As a licensed psychologist in the Commonwealth of MA, ethical training is an integral part of my professional development. Not only are ethics classes required for an approved PhD program, in order to be licensed as a psychologist and HSP, we must pass a general licensing exam and a jurisprudence exam specific to the laws and ethical requirements of the state. Once licensed, we complete 20 hours of CEUs every two years, which include topics on ethics. As a direct service provider for vulnerable people, the potential for harm is significant in our practice, and it is imperative that psychologists maintain the highest ethical standards. It is this background that shapes my perspective on this topic.

Overarching Question

This project is part of a larger topic of interest for me, which is about the question of how ethical standards related to research and data are disseminated in professional and academic communities such as Political Science. It is my speculation that there are numerous avenues by which these standards and concerns are communicated to the larger population, particularly to students and early career professionals, whether in the academic setting or industry.

I did not have a research question for my pilot study, as I was simply investigating whether or not published field experiments discussed the ethical considerations of that type of research or not. While that study had a low n and focused on two journals, it still yielded some interesting results. There as a difference between the two disciplines, in that in the American Economic Review, the word ethics was stated in only 1 of the 36 articles included, while in the American Journal of Political Science, 13 of the 28 articles mentioned the word.

Decision Making of This Study

For this study, I had to make some specific decisions for data collection.

  1. I decided to narrow my focus only to the field of Political Science.
  2. I decided to expand to include two more journals in my analysis in addition to the AJPS. I will be including:
  1. Articles were pulled by the following criteria:
  1. I haven’t decided if I want to include other research formats (aka surveys).
  2. Because of the way I did my search, it is possible that I will miss some examples of field experiment writeups.

As I went through my EndNote reference list, it quickly became clear to me that I should have down the “weeding out” of the articles that do not meet my criteria (aka they are not publishing the results of an actual field experiment) before the download, because there are clearly going to be a lot of things I cull, and currently they’re all downloaded as zip files.

Next Steps

I’m trying to decide the order of my next steps: + do I do the weeding out in my EndNotes, unzip all the zip files and simply delete everything that’s not relevant? + do I go back to the Journals’ websites and redo my search and download? + I’ve pulled over all the AJPS pdfs that I collected for my Causal Inference paper, but I need to QC that they’re all actually there.

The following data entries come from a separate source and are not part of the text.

Relaxed surfaces of Zr5B8SnCd4 (R3m)

Miller indices refer to the conventional cell with roughly a = 3.2 Å, c = 87.2 Å. A slab's termination, or an adsorbate's site, needn't be the most stable one. Unless it was free, the lattice is the bulk crystal's, which may come from another functional.

A (0001) slab (8 B, 4 Cd, 1 Sn and 5 Zr atoms), relaxed in r2SCAN with the first 14 atoms held:
18
Lattice="3.1941 0 0 -1.5971 2.7662 0 0 0 41.221" pbc="T T F"
Cd 0 0 12.282
Cd 0 1.844 14.694
Zr 0 0 17.206
B 1.597 0.922 18.901
B 0 1.844 18.908
Zr 0 0 20.678
B 1.597 0.922 22.449
B 0 1.844 22.45
Zr 0 0 24.221
B 1.597 0.922 25.991
B 0 1.844 25.99
Zr 0 0 27.759
B 1.597 0.922 29.538
B 0 1.844 29.527
Cd 0 0 7.287
Cd 0 1.844 9.839
Zr 0 0 31.229
Sn 0 1.844 33.863

A (0001) slab (8 B, 4 Cd, 1 Sn and 5 Zr atoms), relaxed in r2SCAN with the first 14 atoms held:
18
Lattice="3.1941 0 0 -1.5971 2.7662 0 0 0 41.6852" pbc="T T F"
Cd 0 0 12.321
Zr 1.597 0.922 14.834
B 0 0 16.536
B 0 1.844 16.529
Zr 1.597 0.922 18.306
B 0 0 20.077
B 0 1.844 20.076
Zr 1.597 0.922 21.849
B 0 0 23.617
B 0 1.844 23.619
Zr 1.597 0.922 25.386
B 0 0 27.154
B 0 1.844 27.165
Zr 1.597 0.922 28.869
Cd 0 0 7.33
Cd 1.597 0.922 9.872
Sn 0 0 31.415
Cd 0 0 34.412

A (1 0 -1 16) slab (40 B, 20 Cd, 5 Sn and 25 Zr atoms), relaxed in r2SCAN with the first 40 atoms held:
90
Lattice="3.1941 0 0 0 32.5882 0 0 0 28.885" pbc="T T F"
Cd 1.597 7.688 12.149
B 0 21.824 12.211
Zr 1.597 23.822 12.231
B 0 25.816 12.252
Cd 0 5.155 12.401
Cd 0 13.24 12.433
Cd 1.597 10.672 12.703
Zr 0 16.314 12.94
B 1.597 18.25 12.991
B 1.597 26.235 13.074
Zr 0 28.228 13.096
B 1.597 30.222 13.117
Sn 0 2.626 13.685
B 0 18.661 13.817
Zr 1.597 20.663 13.835
B 0 22.66 13.855
B 0 30.649 13.935
Zr 1.597 -0.002 13.986
Cd 0 8.941 14.616
B 1.597 23.076 14.677
Zr 0 25.074 14.697
B 1.597 27.069 14.719
Cd 1.597 6.408 14.868
Cd 1.597 14.492 14.899
Cd 0 11.924 15.169
Zr 1.597 17.567 15.407
B 0 19.502 15.458
B 0 27.487 15.54
Zr 1.597 29.481 15.562
B 0 31.475 15.584
Sn 1.597 3.878 16.152
B 1.597 19.913 16.283
Zr 0 21.915 16.301
B 1.597 23.912 16.321
B 1.597 31.902 16.401
Zr 0 1.25 16.452
Cd 1.597 10.193 17.082
B 0 24.329 17.144
Zr 1.597 26.326 17.164
B 0 28.321 17.185
Cd 0 10.933 7.337
Zr 0 14.074 7.822
Cd 1.597 8.415 7.928
B 1.597 15.743 8.202
B 0 16.2 8.88
Zr 1.597 18.223 8.906
B 0 20.073 9.075
Cd 0 6.323 9.449
B 1.597 20.561 9.713
Cd 1.597 12.11 9.782
Zr 0 22.58 9.764
B 1.597 24.439 9.914
Cd 1.597 3.861 10.126
Cd 0 9.52 10.342
Zr 1.597 15.074 10.486
B 0 17.027 10.51
B 0 24.943 10.547
Zr 1.597 26.944 10.639
B 0 28.836 10.764
Sn 1.597 1.128 10.897
B 1.597 17.434 11.327
Zr 0 19.418 11.42
B 1.597 21.417 11.382
B 1.597 29.329 11.383
Zr 0 31.212 11.505
Cd 0 15.698 17.355
Cd 0 7.707 17.554
Zr 0 18.921 17.839
Cd 1.597 13.207 17.981
B 1.597 20.792 18.017
B 1.597 28.729 18.014
Zr 0 30.73 17.976
B 1.597 0.13 18.071
B 0 21.274 18.635
Zr 1.597 23.194 18.756
B 0 25.197 18.843
B 0 0.555 18.881
Zr 1.597 2.522 18.919
Sn 0 5.204 18.949
B 1.597 25.7 19.48
Cd 0 11.084 19.554
Zr 0 27.56 19.633
B 1.597 29.581 19.675
B 0 30.076 20.31
B 0 1.333 20.543
Cd 1.597 8.781 20.499
Zr 1.597 31.924 20.485
B 1.597 1.813 21.198
Zr 0 3.5 21.599
Sn 1.597 6.133 21.628

A (1 0 -1 13) slab (40 B, 20 Cd, 5 Sn and 25 Zr atoms), relaxed in r2SCAN with the first 46 atoms held:
90
Lattice="3.1941 0 0 -1.5971 31.4329 0 0 0 30.1048" pbc="T T F"
Cd 1.597 7.737 11.935
Cd 0 10.318 11.868
B 1.597 26.502 12.174
B 0 18.894 12.32
Sn 1.597 31.072 12.283
Zr 0 28.428 12.376
Zr 1.597 20.884 12.496
Zr 0 13.344 12.614
B 0 22.87 12.674
B 1.597 15.269 12.817
B 1.597 23.223 13.526
Cd 0 5.861 13.706
B 0 15.614 13.673
Zr 0 25.209 13.704
Cd 1.597 3.316 13.758
Zr 1.597 17.608 13.847
B 1.597 27.195 13.882
B 0 19.598 14.024
Cd 1.597 11.373 14.425
Cd 0 8.792 14.492
B 0 27.556 14.731
Sn 1.597 0.694 14.84
B 1.597 19.948 14.877
Zr 1.597 29.483 14.933
Zr 0 21.939 15.053
Zr 1.597 14.399 15.171
B 1.597 23.925 15.231
B 0 16.324 15.375
B 0 24.278 16.083
B 1.597 16.669 16.23
Cd 0 4.371 16.316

So, after some thought, I think I need to redo the downloads because I believe I can just load the whole zip file into R so it should have just the things I’m actually going to be using.

Some thoughts as I go:

APSR: + field experiment initial search yields 1291 results. + “field experiment” yields 34 + I’m going to go with the broader results. Limiting by date (the last 10ish years, i.e. from 2012 to present) yields 218 results + Criteria for inclusion or exclusion: + Analysis pulls data from other field experiments/Meta Analysis not included- I am interested in researchers’ write ups of their original work + Research uses an online survey company for data collection not included- for this study, I want to limit to looking at field experiments. Other survey experiments, I assess how the data were collected + Most of the experiments are survey experiments + Not a research article (e.g. a journal cover or table of contents, or a theoretical article) - not included + A published correction for a previously-published article- not included. If that original article is a field experiment, it will be included, as I am not looking at the validity of the results. + Lab experiments are included (if I was uncertain, I used the rubric of “is this an experiment” and included it) + Natural experiments are included

Rethinking What I’m Doing

As I go through this, I think I’m going to revise my strategy and use the smaller dataset of “field”experiment" - this is because I’m starting to confuse myself about surveys vs field experiments and I want to really narrow the focus for this project. In addition, I’m going to remove the full-text search option as well.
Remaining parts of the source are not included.